Monday, January 14, 2008

As my friends and I approach the final days of our training for the Hypothermic Half-Marathon (yes, it's actually called that!), I am reminded that we are also fast approaching an even more significant landmark...our one year anniversary of running together!! Seriously, for an entire year, we have met nearly every Sunday morning to run together. While most of the time, we have met to train for a specific race, I'll be the first to admit that I often get out of bed on a cold Sunday morning for no other reason than to see their smiling faces!!

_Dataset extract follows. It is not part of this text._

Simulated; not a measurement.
{"what": "The passage of one Rh atom through monolayer 1H-MoSe₂ with O in place of one Se of the upper face.", "series": ["Metals through monolayer 1H-MoSe₂ with O in place of one Se of the upper face (the metal changes)", "Rh through openings in monolayer 1H-MoSe₂ (the opening changes)", "Rh through sheets with O in place of one chalcogen of the upper face (the sheet changes)"], "method": "Plane-wave PAW DFT in our DFT code, with a smooth cutoff about 540 eV, Gaussian smearing of 0.01 eV, a dipole correction and a search for lower electronic states at each minimum and top. Structures, and every value that names no other method, are from r²SCAN+rVV10 on Γ alone, at its own lattice constant. The values of HSE06+rVV10, rev-vdW-DF2, RPBE are single points at those structures, and not their own minima or saddles. HSE06's rVV10 has our DFT code's own fitted damping. RPBE has no dispersion. Each value under energies includes the change that r²SCAN+rVV10 gave on a Γ-centred 3×3 k-mesh. The periodic cell is neutral, with one guest, and the sheet free-standing, with no substrate, metal film or field. Energies are static, with no zero-point or thermal terms, and with collinear spin and no spin–orbit coupling.", "search": "The learned potential PET-MAD-S 1.6 proposed the structures: it dropped the atom on up to ten spots of each face (or of one, where they're alike) and put it at 16 random places in the sheet, all within 2.5 Å of the defect's middle, and relaxed 14 ways through, of which 3 had their minima relaxed in DFT. The minima and tops given here were then relaxed in r²SCAN+rVV10, with every atom free and the cell fixed, the tops by a climbing elastic band. The atom was also dropped into the widest channel in r²SCAN+rVV10 itself. The path is the lowest over all those hops, which may be joined through copies by symmetry. Hops that looked far lower than the highest weren't climbed. No path was tried on which the atom stays behind in place of one of the sheet's, so a lower route may exist.", "lab_check": "The barriers are unchecked, as we found no measured one for a metal's passage through a known opening. Against related measurements, mostly on supported sheets or bulk crystals, r²SCAN+rVV10 missed two of our marks. Taking a top under the free atom's energy plus 0.3 eV as passable, it gave 4 of 5 reported outcomes (3 of them inferred with DFT's help), but not the only one that was blocked, Au at bilayer silica. For K on graphene it gave a binding 46% (0.46 eV) stronger, and a height just over 7% lower, than those on graphite, against marks of 25% and 7%. It met our marks on 6 bond lengths in graphene's holes (1.2% off on average; 4 are EXAFS fits of N-doped carbon powders) and on adatoms' sites and magnetism (5 of 6 right, but not Co's site).", "known_errors": "The search can miss a lower path or minimum. A second one, with other random starts and twice the effort, moved 5 of 58 random cases' barriers by over 0.1 eV: one down by 0.4 eV (53%), and four up by 8 to 14%. Another learned potential led DFT to a barrier over 0.1 eV lower in 2 of 27 (by 4 to 5%), and to such a deeper minimum in 1 of 28 (by 7% of its binding). Cells about twice as large moved 10 barriers by 0.05 eV on average (1.5% of their mean, but 45% of the smallest), and their binding energies by up to 7%, though the cases that depend most on the k-mesh weren't among them. In 4 cases VASP, on the same structures, differed by up to 0.02 eV in the barrier (at most 8%) and up to 0.13 eV in the binding energy (29% of that one).", "definitions": "A minimum counts if the guest has pulled none of the sheet's atoms from its place and lies within 3.3 Å of the defect's axis, or else only where no other was found. A landing is the lowest such one that an atom dropped from that side relaxed into, which can lie within the sheet, or at which the proposed paths stopped at over 2.2 Å from the middle on that side, if the way from there has the same top. A barrier is the path's top over that landing, so it leaves out the energy to get away again afterwards. The binding energy is the free atom's and the empty sheet's, less that of the deepest minimum that counts, which needn't lie on the path. A height is over the sheet's middle plane, as that lies about the atom. The solid metal is fcc Rh.", "empty_sheet": {"cell": "Mo27Se53O1", "unstrained_lattice_constant_A": 3.304, "faces_are_alike": false, "widest_straight_channel_radius_to_the_nuclei_A": 1.83, "cell_moment_muB": {"r²SCAN+rVV10": 0.0, "HSE06+rVV10": 0.0, "rev-vdW-DF2": 0.0, "RPBE": 0.0}, "highest_filled_and_lowest_empty_level_from_the_upper_vacuum_eV": {"r²SCAN+rVV10": [-5.63, -4.09], "HSE06+rVV10": [-5.86, -3.95]}, "about": "This is the lowest form that was found from starts near the plain cut. One whose atoms have hopped to other sites could be lower.", "largest_move_as_the_opening_relaxed_A": 0.25}, "free_atom_moment_muB": {"r²SCAN+rVV10": 3.0, "HSE06+rVV10": 3.0, "rev-vdW-DF2": 3.0, "RPBE": 3.0}, "energies": {"barrier_from_above_eV": {"r²SCAN+rVV10": 1.69, "HSE06+rVV10": 1.62, "rev-vdW-DF2": 1.57, "RPBE": 1.91}, "barrier_from_below_eV": {"r²SCAN+rVV10": 1.88, "HSE06+rVV10": 1.75, "rev-vdW-DF2": 1.82, "RPBE": 2.24}, "binding_energy_eV": {"r²SCAN+rVV10": 2.73, "HSE06+rVV10": 2.42, "rev-vdW-DF2": 3.05, "RPBE": 2.17}, "top_over_the_free_atom_eV": {"r²SCAN+rVV10": -0.86, "HSE06+rVV10": -0.67, "rev-vdW-DF2": -1.23, "RPBE": 0.07}, "deepest_minimum_over_the_solid_metal_eV": {"r²SCAN+rVV10": 3.05}, "top_over_the_solid_metal_eV": {"r²SCAN+rVV10": 4.93}, "deepest_minimum_over_an_adatom_on_the_perfect_sheet_eV": {"r²SCAN+rVV10": -0.04, "HSE06+rVV10": 0.0, "rev-vdW-DF2": -0.05, "RPBE": -0.06}, "top_over_an_adatom_on_the_perfect_sheet_eV": {"r²SCAN+rVV10": 1.84, "HSE06+rVV10": 1.75, "rev-vdW-DF2": 1.78, "RPBE": 2.18}}, "agreement": {"barrier_from_above": "The 4 functionals span 0.34 eV (20% of r²SCAN+rVV10's value), and agree on the sign.", "binding_energy": "The 4 functionals span 0.88 eV (32% of r²SCAN+rVV10's value), and agree on the sign.", "top_over_the_free_atom": "The 4 functionals span 1.30 eV (151% of r²SCAN+rVV10's value), and differ in sign."}, "rates": {"about": "log₁₀ of the passages a second of an atom at the upper landing, by Arrhenius's law with an assumed, and not calculated, attempt frequency of 10¹³ per second. It leaves out getting away on the far side, and the atom's leaving by easier ways.", "at_100_C": {"r²SCAN+rVV10": -9.8, "HSE06+rVV10": -8.9, "rev-vdW-DF2": -8.2, "RPBE": -12.8, "spread_in_decades": 4.6}, "at_400_C": {"r²SCAN+rVV10": 0.3, "HSE06+rVV10": 0.9, "rev-vdW-DF2": 1.2, "RPBE": -1.3, "spread_in_decades": 2.5}}, "landing_from_above": {"height_A": 2.65, "nearest_neighbours_A": {"O": [2.19], "Se": [2.39, 2.39], "Mo": [2.66]}, "guest_hirshfeld_moment_muB": 0.89, "guest_bader_charge_e": 0.25, "largest_move_of_a_sheet_atom_A": 0.19, "cell_moment_muB": {"r²SCAN+rVV10": 1.0, "HSE06+rVV10": 1.0, "rev-vdW-DF2": 1.0, "RPBE": 1.0}, "highest_filled_and_lowest_empty_level_from_the_upper_vacuum_eV": {"r²SCAN+rVV10": [-4.83, -4.17], "HSE06+rVV10": [-5.13, -3.81]}}, "landing_from_below": {"height_A": -2.81, "nearest_neighbours_A": {"Se": [2.35, 2.35, 2.35], "Mo": [2.79]}, "guest_hirshfeld_moment_muB": 0.63, "guest_bader_charge_e": 0.09, "largest_move_of_a_sheet_atom_A": 0.23, "cell_moment_muB": {"r²SCAN+rVV10": 1.0, "HSE06+rVV10": 1.0, "rev-vdW-DF2": 1.0, "RPBE": 1.0}, "highest_filled_and_lowest_empty_level_from_the_upper_vacuum_eV": {"r²SCAN+rVV10": [-5.22, -4.86], "HSE06+rVV10": [-5.55, -4.41]}}, "top_of_the_path": {"height_A": 1.02, "nearest_neighbours_A": {"O": [2.02], "Se": [2.36, 2.55, 2.69], "Mo": [2.44, 2.73, 2.75]}, "guest_hirshfeld_moment_muB": 0.17, "guest_bader_charge_e": 0.15, "sheet_bonds_opened": ["Mo–Se from 2.54 to 4.31 Å"], "sheet_bonds_made": ["Mo–Se from 4.05 to 2.85 Å", "Mo–Se from 4.08 to 2.81 Å"], "largest_move_of_a_sheet_atom_A": 1.21, "cell_moment_muB": {"r²SCAN+rVV10": 1.0, "HSE06+rVV10": 1.0, "rev-vdW-DF2": 1.0, "RPBE": 1.0}, "highest_filled_and_lowest_empty_level_from_the_upper_vacuum_eV": {"r²SCAN+rVV10": [-4.87, -4.61], "HSE06+rVV10": [-5.18, -4.4]}, "energy_of_bending_the_sheet_alone_eV": 4.94}, "path": {"about": "From above to below, in r²SCAN+rVV10, without the finer mesh. Energies count from the landing from above, and the images' include the smearing's entropy.", "steps": [{"minimum_eV": 0.0, "height_A": 2.65, "nearest_neighbours_A": {"O": [2.19], "Se": [2.39, 2.39], "Mo": [2.66]}}, {"hop": "climbed", "top_eV": 1.66, "images_height_A": [2.65, 2.1, 1.35, 1.31, 1.02, -0.05, -0.81, -1.11, -1.49], "images_eV": [0.0, 0.32, 0.39, 0.68, 1.66, 1.35, 1.59, 1.28, 0.57], "images_cell_moment_muB": [1.0, 1.0, 1.0, 1.0, 1.0, 1.0, 1.0, 1.0, 1.0], "its_dips_relaxed": [{"minimum_eV": 1.34, "height_A": -0.1, "nearest_neighbours_A": {"O": [2.21], "Mo": [2.33, 2.58, 2.66], "Se": [2.35, 2.4, 2.54]}}]}, {"minimum_eV": 0.57, "height_A": -1.49, "nearest_neighbours_A": {"Mo": [2.24, 2.82, 2.82], "Se": [2.31, 2.37, 2.6]}}, {"hop": "climbed", "top_eV": 0.77, "images_height_A": [-1.49, -1.82, -2.13, -2.56, -2.81], "images_eV": [0.57, 0.74, 0.77, 0.21, -0.19], "images_cell_moment_muB": [1.0, 1.0, 1.0, 1.0, 1.0]}, {"minimum_eV": -0.19, "height_A": -2.81, "nearest_neighbours_A": {"Se": [2.35, 2.35, 2.35], "Mo": [2.79]}}], "crosses_this_far_from_the_axis_A": 1.7, "higher_paths_tops_eV": [1.86, 2.14]}, "structures": {"about": "Cartesian positions in Å, from r²SCAN+rVV10, of the guest and of 24 of the sheet's atoms about its way.", "cell": [[14.866, 8.583, 0.0], [-14.866, 8.583, 0.0], [0.0, 0.0, 17.0]], "empty": ["Mo 3.28 -1.89 -0.03", "Mo 1.55 0.89 -0.09", "Se 3.20 0.01 1.62", "Se 3.30 0.01 -1.68", "Mo -1.55 0.89 -0.10", "O 0.00 0.00 0.93", "Se 0.00 0.00 -1.90", "Se -1.61 2.77 1.62", "Se -1.66 2.85 -1.68", "Mo 0.00 3.79 -0.03", "Se 1.61 2.77 1.62", "Se 1.66 2.85 -1.68", "Mo -1.63 -4.75 0.00", "Mo -3.28 -1.90 -0.03", "Se -1.59 -2.78 1.62", "Se -1.64 -2.86 -1.68", "Mo 1.63 -4.75 0.00", "Mo 0.00 -1.78 -0.10", "Se 1.59 -2.78 1.62", "Se 1.64 -2.86 -1.68", "Se -4.92 -2.84 1.66", "Mo -4.93 0.96 0.00", "Se -3.20 0.01 1.62", "Se -3.30 0.01 -1.68"], "landing_from_above": ["Rh 0.00 -1.42 2.59", "Mo 3.31 -1.90 -0.01", "Mo 1.57 0.92 -0.09", "Se 3.21 0.01 1.62", "Se 3.30 0.01 -1.68", "Mo -1.57 0.92 -0.09", "O 0.00 0.04 0.97", "Se 0.00 -0.02 -1.85", "Se -1.61 2.79 1.62", "Se -1.66 2.85 -1.70", "Mo 0.00 3.79 -0.04", "Se 1.61 2.79 1.62", "Se 1.66 2.85 -1.70", "Mo -1.64 -4.76 0.03", "Mo -3.31 -1.90 -0.01", "Se -1.73 -2.83 1.74", "Se -1.62 -2.86 -1.63", "Mo 1.64 -4.76 0.03", "Mo 0.00 -1.79 -0.04", "Se 1.73 -2.83 1.73", "Se 1.62 -2.86 -1.64", "Se -4.95 -2.85 1.66", "Mo -4.93 0.96 0.00", "Se -3.21 0.01 1.62", "Se -3.30 0.01 -1.68"], "landing_from_below": ["Rh 0.00 -1.99 -2.99", "Mo 3.31 -1.87 -0.04", "Mo 1.57 0.88 -0.12", "Se 3.20 0.01 1.62", "Se 3.33 0.02 -1.70", "Mo -1.56 0.88 -0.12", "O 0.00 -0.05 0.84", "Se 0.00 0.17 -2.06", "Se -1.60 2.75 1.62", "Se -1.68 2.87 -1.68", "Mo 0.00 3.79 -0.02", "Se 1.60 2.75 1.62", "Se 1.68 2.87 -1.68", "Mo -1.64 -4.76 -0.02", "Mo -3.31 -1.88 -0.04", "Se -1.56 -2.75 1.54", "Se -1.79 -2.92 -1.78", "Mo 1.64 -4.76 -0.02", "Mo 0.00 -1.80 -0.21", "Se 1.56 -2.75 1.54", "Se 1.79 -2.92 -1.78", "Se -4.92 -2.84 1.67", "Mo -4.93 0.96 0.01", "Se -3.19 0.01 1.62", "Se -3.32 0.02 -1.70"], "top_of_the_path": ["Rh -0.95 -1.27 1.07", "Mo 3.49 -2.15 -0.09", "Mo 1.53 1.27 -0.27", "Se 3.01 -0.09 1.40", "Se 3.20 -0.11 -1.75", "Mo -1.58 1.15 -0.07", "O 0.05 0.48 0.93", "Se -0.07 0.29 -2.01", "Se -1.60 2.96 1.63", "Se -1.74 2.97 -1.76", "Mo -0.02 3.91 -0.12", "Se 1.61 2.95 1.56", "Se 1.66 3.10 -1.90", "Mo -1.68 -4.89 0.15", "Mo -3.46 -2.01 0.27", "Se -1.97 -3.15 2.06", "Se -1.38 -2.70 -0.99", "Mo 1.67 -4.88 0.00", "Mo 1.06 -1.24 -0.33", "Se 1.62 -2.90 1.56", "Se 1.83 -3.05 -1.82", "Se -5.13 -2.96 1.84", "Mo -4.92 0.93 0.09", "Se -3.18 0.05 1.77", "Se -3.28 -0.10 -1.51"]}, "run_times": ["relaxation with r²SCAN+rVV10 in our DFT code (3 atoms): 7 s on 8 vCPUs (AMD EPYC).", "starting structures, relaxed by the learned potential PET-MAD-S 1.6 (81 atoms): 52 s on 4 vCPUs (AMD EPYC).", "r²SCAN+rVV10 relaxations in our DFT code, with searches for lower electronic states, 22 runs (81 to 82 atoms): 172 to 864 s each on 16 vCPUs (AMD EPYC, Intel Xeon).", "a search for resting places and paths, by the learned potential PET-MAD-S 1.6 (82 atoms): 940 s on 8 vCPUs (Intel Xeon).", "r²SCAN+rVV10 climbing elastic band in our DFT code, with a search for lower electronic states at its top, 8 runs (82 atoms): 1,614 to 4,997 s each on 16 vCPUs (AMD EPYC, Intel Xeon).", "single points in our DFT code, with searches for lower electronic states, by r²SCAN+rVV10, rev-vdW-DF2, RPBE, 5 runs (1 to 82 atoms): 46 to 2,109 s each on 16 vCPUs (AMD EPYC, Intel Xeon).", "HSE06+rVV10 single point in our DFT code, started from r²SCAN+rVV10's, with searches for lower electronic states, 5 runs (1 to 82 atoms): 14 to 129 s each on one H200.", "single points in our DFT code, with searches for lower electronic states, by r²SCAN+rVV10 (81 atoms): 416 s on 16 vCPUs (AMD EPYC).", "r²SCAN+rVV10 relaxation of the solid metal in our DFT code (1 atoms): 12 s on 8 vCPUs (AMD EPYC)."]}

The past year of running the Ottawa landscapes alongside them feels like I have experienced a lifetime of friendship in their presence. As any runner with tried and true training partners can attest to...friendships created at the hands of running shoes extends far beyond the finish line. We have endured accomplishment and disappointment together. We have endured joy and discouragement. We have experience great loss and hopeful progression. We have endured tears and oh so many laughs. We have endured rain and heat and snow and yes, we have even endured days in which we have given up altogether and just gone out for coffee instead!! Through all of this though, we have endured an unwavering commitment to each other and to our sport that has surpassed any of life's curve balls.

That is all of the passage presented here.